Thursday, July 7, 2011

July 4th













We had the most fantastic July 4th this year. My parents were in town as well as my brother and we spent the afternoon and evening on our deck, grilling, eating watermelon and ice cream cones and listening to the fireworks going off all around us. There was no formal fireworks show in our neighborhood, but every year we are surrounded by some pretty fantastic ones from about 7-11 p.m. Part of the uniqueness of city living I guess!

With ice cream cone or watermelon in hand, dripping everywhere, Colin spent the evening excitedly watching the fireworks and we spent the evening joyfully watching him. 

I love summer nights like these in the city. So simple yet so perfect.

Wednesday, July 6, 2011

"Momma, can I brush your hair?"

Colin asked if he could brush my hair the other day.

I was thrilled! 

This was the sort of experience thought I'd miss out one since I'm a boy mom.

 "Sure!" I said.

 Maybe being a boy mom really isn't that different from having daughters....

He left, I assumed to get a brush.

Then I saw him dig through this tool box until he found what he needed. Back he ran with:

His CHAINSAW



There I sat, Colin brushing my hair with his chainsaw and me making a mental note.

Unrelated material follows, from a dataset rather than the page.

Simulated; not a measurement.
{"formula": "Rb2Li2RhO4", "space_group": "C2/m", "property": "relaxed structure and formation energy", "method": {"name": "r²SCAN", "program": "dft", "known_error": "On oxides and halides in our tests, it missed measured formation enthalpies by 0.07 eV per atom and volumes by 1% on average. Its competing phases and elements may have used any of our builds. Put on one zero, their energies agreed within 0.13 meV per atom in nine of ten, but about one magnetic run in fifty ended in another state."}, "notes": ["A learned potential took the relaxation's first steps, and DFT finished it. No distortion of lower symmetry was looked for, except any that an order of spins or orbitals brings, so the crystal may be unstable against one.", "The hull is built from a list of measured and predicted phases of these elements, in the same method. Most of those were relaxed by a learned potential and then loosely by DFT, which in a few left the potential's cell as it was.", "In our tests the cohesive energies of 22 transition metals missed by 0.4 eV per atom on average, and a compound carries its elements' errors in proportion.", "A label such as O1 counts that element's sites, in the structure's order.", "The formation energy is relative to bcc Rb, bcc Li, fcc Rh and O₂ molecules.", "Our list of phases has no other structure of this formula, so none was compared.", "The calculation leaves out spin–orbit coupling, which is strong on Rh, and can change or remove the moments, and with them the order and any gap.", "r²SCAN can choose the wrong magnetic order, or give one to a crystal that really has none."], "caution": "Some of these results are doubtful; see the notes after them.", "values": {"formation_energy_eV_per_atom": -1.489, "energy_above_hull_meV_per_atom": 5, "cohesive_energy_eV_per_atom": 3.87, "band_gap_eV": 0.13, "gap_is_direct": false, "least_direct_gap_eV": 0.2, "density_g_per_cm3": 5.07, "volume_Å3_per_atom": 12.79, "magnetic_order": "ferromagnetic", "kind_of_order_is_decided_in_this_method": false, "net_moment_μB_per_formula_unit": 1.0, "dimensions_of_bonding": 3, "is_polar": false, "nearest_neighbours_Å": {"Li–O": 1.84, "Rh–O": 2.04, "Rb–O": 2.82}, "neighbours": {"Rb": "7 O (1 at 2.82, 2 at 2.92 and 4 at 2.93 Å) [1 more O at 3.42 Å]", "Li": "4 O (2 at 1.84, 1 at 1.92 and 1 at 2.10 Å) [LiO₄, with angles of 99, 105, 124 and 127°]", "Rh": "6 O (2 at 2.04 and 4 at 2.08 Å) [RhO₆ octahedron, angles 75 to 105°]", "O1": "3 Li (2 at 1.84 and 1 at 2.10 Å), 1 Rh at 2.04 Å and 3 Rb (1 at 2.82 and 2 at 2.93 Å)", "O2": "1 Li at 1.92 Å, 2 Rh at 2.08 Å and 4 Rb (2 at 2.92 and 2 at 2.93 Å)"}, "shortest_distances_of_other_pairs_Å": {"Li–Li": 2.41, "Li–Rh": 2.67, "Rb–Li": 2.97, "Rb–Rb": 3.15, "Rh–Rh": 3.28, "Rb–Rh": 3.33}, "lowest_mixture_of_other_formulas": [{"formula": "Rb4RhO4", "space_group": "I4/m", "share_of_atoms": 0.5, "formation_energy_eV_per_atom": -1.27, "structure_is_from": "Alexandria"}, {"formula": "Li2RhO3", "space_group": "C2/m", "share_of_atoms": 0.333, "formation_energy_eV_per_atom": -1.586, "structure_is_from": "the Materials Project"}, {"formula": "Li2O", "space_group": "Fm-3m", "share_of_atoms": 0.167, "formation_energy_eV_per_atom": -1.982, "structure_is_from": "the Materials Project"}], "energy_above_that_mixture_meV_per_atom": 5}, "structure": {"cell": {"a": 11.933, "b": 3.285, "c": 6.171, "beta": 107.82}, "sites": [["Rb", "4i", 0.1381, 0, 0.5571], ["Li", "4i", 0.3246, 0, 0.0048], ["Rh", "2a", 0, 0, 0], ["O", "4i", 0.1794, 0, 0.1304], ["O", "4i", 0.4851, 0, 0.1952]], "relaxed_in": "r²SCAN", "before_relaxation": {"source": "a calculated one from the Alexandria database", "space_group": "C2/m", "cell": {"a": 12.119, "b": 3.35, "c": 6.25, "beta": 107.9}, "sites": [["Rb", "4i", 0.1378, 0, 0.5573], ["Li", "4i", 0.3254, 0, 0.0021], ["Rh", "2a", 0, 0, 0], ["O", "4i", 0.1803, 0, 0.133], ["O", "4i", 0.4855, 0, 0.195]]}}, "notes_on_the_results": {"notes": ["Through its 4 O, Li shares edges with 2 Li and 2 Rh, and corners with 2 Li (Li–O–Li 127°) and 1 Rh. Through its 6 O, Rh shares edges with 4 Li and 2 Rh, and corners with 2 Li. That count leaves out Rb.", "The relaxed crystal is itself among the listed phases, one from Alexandria.", "The magnetic order is undecided, since an order that lay near or below parallel spins in rougher runs has no final run on this structure.", "A distortion to a lower symmetry strains the crystal by up to 0.8% and shifts atoms by up to 0.02 Å, which is averaged out in the structure that is given. Before that averaging, Rh has 6 O (2 at 2.04, 2 at 2.05 and 2 at 2.11 Å).", "The band gap is indirect, from a point near k = (0.6, 0.27, −0.15) to a point near k = (0.31, 0.23, 0.39). Both edges of the gap belong to the minority spin. The least direct gap within one spin lies at a point near k = (0.54, 0.25, 0.15). Here k is in the reciprocal axes of the conventional cell.", "Without a U, the gap in r²SCAN of a compound with moments on an open d shell can be several times too narrow."]}, "run_times": {"relaxation_and_ground_state": ["The learned potential PET-MAD, first guess at the structure, which DFT may not use (9 atoms): 11 s on 4 vCPUs (AMD EPYC).", "r²SCAN single point, 4 runs (9 atoms): from 7 s (288 k-points, light settings) to 19 s (80 k-points, spin-polarised) on 4 vCPUs, summing to 46 s.", "r²SCAN single point, 13 runs (spin-polarised): from 9 s (18 atoms, 144 k-points, light settings) to 59 s (36 atoms, 120 k-points) on 16 vCPUs, summing to 5.1 min.", "r²SCAN relaxation, 6 runs (spin-polarised): from 17 s (9 atoms, 392 k-points, 5 steps) to 80 s (36 atoms, 48 k-points, 6 steps) on 16 vCPUs, summing to 4.0 min.", "r²SCAN single point with band energies, 3 runs (9 atoms, 330 k-points, spin-polarised): from 8 s (bands at 75 k-points) to 26 s (bands at 15 k-points) on 16 vCPUs, summing to 55 s.", "Together these used 2.7 vCPU-hours."]}}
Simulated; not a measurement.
{"formula": "Ba6As2SeS", "space_group": "P2_1/c", "property": "orbital make-up of the electronic states", "method": {"name": "r²SCAN+rVV10, with Löwdin's projections of the states", "program": "our DFT code", "known_error": "In our tests on 61 crystals, our DFT code and VASP agreed within 0.05 eV on a centre and 1 point on a share nine times in ten, but another choice of orbitals often changes a share by 10 to 60% of itself, and typically moves a centre by 0.1 eV, or by 0.3 for an early metal's d and 0.7 for a metal's p."}, "notes": ["Our DFT code projects the states on free atoms' orbitals, made orthogonal by Löwdin's method, and our own script averages over energy, so counts and shares are approximate.", "A shell's centre is the mean energy of the middle 80% of its filled states, over all its element's atoms, and its marks are the means around their 10% and 90% points. Its count includes its share of the bonds, so a formally empty shell has one too.", "Energies are from the valence-band top, and states are counted down to −17 eV. A shell may have gaps between its marks, so its centre is a mean and needn't be a level. Weight in a distant band can pull a mark far out, and the centre too.", "The shares of the highest filled and the lowest empty state are means over any states that are degenerate with them. Those within 0.3 eV can differ, since a flatter band nearby can outweigh that state.", "The rest of the states lies in shells that aren't named, such as most elements' outer s, or in no orbital, as between the atoms. Most metals' empty p shells aren't projected on, so their neighbours' counts and shares take in part of that weight.", "The empty d shell of Ba is projected on for the shares, and not for the counts.", "The d shell of Ba is wide enough to take in part of the neighbours' states, so its weight in the filled states can be too high.", "These states are calculated without spin–orbit coupling, which would split Ba 5p and Se 4p.", "The remaining notes are on the crystal's structure and ground state.", "r²SCAN+rVV10 can choose the wrong magnetic order, or give one to a crystal that really has none."], "caution": "The crystal's structure or ground state is in some doubt; see the notes after the results.", "structure": {"cell": {"a": 7.647, "b": 8.791, "c": 13.792, "beta": 122.96}, "sites": [["Ba", "4e", 0.0996, 0.0493, 0.2543], ["Ba", "4e", 0.2563, 0.6832, 0.0816], ["Ba", "4e", 0.4136, 0.1892, 0.0792], ["As", "4e", 0.3135, 0.113, 0.7523], ["Se", "2a", 0, 0, 0], ["S", "2d", 0.5, 0, 0.5]], "relaxed_in": "r²SCAN+rVV10", "starting_structure": "a calculated one from the Alexandria database"}, "values": {"filled_shells": {"Ba 5p": {"electrons_per_atom": 6.0, "centre_eV": -14.39, "lower_mark_eV": -14.9, "upper_mark_eV": -13.8}, "As 4s": {"electrons_per_atom": 1.8, "centre_eV": -9.91, "lower_mark_eV": -10.5, "upper_mark_eV": -9.8}, "As 4p": {"electrons_per_atom": 4.9, "centre_eV": -1.93, "lower_mark_eV": -2.5, "upper_mark_eV": -1.6}, "Se 4p": {"electrons_per_atom": 5.5, "centre_eV": -3.59, "lower_mark_eV": -4.2, "upper_mark_eV": -3.1}, "S 3p": {"electrons_per_atom": 5.5, "centre_eV": -3.82, "lower_mark_eV": -4.2, "upper_mark_eV": -3.2}}, "shares_within_0.3_eV_of_the_valence_band_top_percent": {"Ba 5d": 69, "As 4p": 4, "Se 4p": 2, "S 3p": 1, "the rest": 24}, "shares_within_0.3_eV_of_the_conduction_band_bottom_percent": {"Ba 5d": 78, "As 4p": 3, "Se 4p": 1, "S 3p": 1, "As 4s": 1, "the rest": 16}, "shares_of_the_highest_filled_state_percent": {"Ba 5d": 68, "Se 4p": 2, "S 3p": 1, "As 4p": 1, "the rest": 28}, "shares_of_the_lowest_empty_state_percent": {"Ba 5d": 85, "As 4p": 3, "S 3p": 1, "As 4s": 1, "the rest": 11}}, "ground_state": {"method": "r²SCAN+rVV10", "program": "our DFT code", "energy_above_hull_meV_per_atom": 90, "magnetic_order": "antiferromagnetic"}, "notes_on_the_results": {"notes": ["The highest energy at which Ba 5p holds most of the states is −13.97 eV, and the next band begins 0.65 eV above that.", "The remaining notes are on the crystal's structure and ground state.", "In r²SCAN+rVV10, a gap as narrow as this crystal's is often half the real one, or less."]}, "run_times": {"this_property": ["Our DFT code, r²SCAN+rVV10 single point with density of states, 2 runs (40 atoms, 36 k-points, 175-point k-mesh for the density of states, spin-polarised): 11 to 12 min each on 16 vCPUs (Intel Xeon).", "Of these, the runs added for the analysis of the shells (methods run: r²SCAN+rVV10) used 3.2 vCPU-hours.", "Of these, the runs added for the analysis of the band edges (methods run: r²SCAN+rVV10) used 3.0 vCPU-hours.", "A calculation may also rest on runs that weren't added for it."]}}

"File this under: Life with all boys"

Sunday, July 3, 2011

Three Months!

My babies turned three months old on June 29th! This felt like an accomplishment. They are gaining weight, smiling, cooing, and just the other day started laughing. Oh the joy to hear chubby babies laughing! It makes me smile just thinking about it.

I'm not usually one to brag but I have to admit that I'm proud of Chris and I. Sure there have been the middle of the night crabby squabbles, almost always stemming simply from pure exhaustion or after being spit up on, pooped on, peed on or needed one too many times that day. But those spats have been few. Mostly, we have stayed a tight, loving, laughing unit even in the mist of chaos. I'm proud of that.



I so badly wanted a picture of the boys at three months but the day almost got away from me. Finally at 11 p.m. when things finally started to settle down, I propped them next to each other in the bean bag and got my picture. Per usual, Everett was still up, smiling away! The other two were down for the count.

Finley, Carter and Everett,


You are each such an incredible blessing. I love you to bits.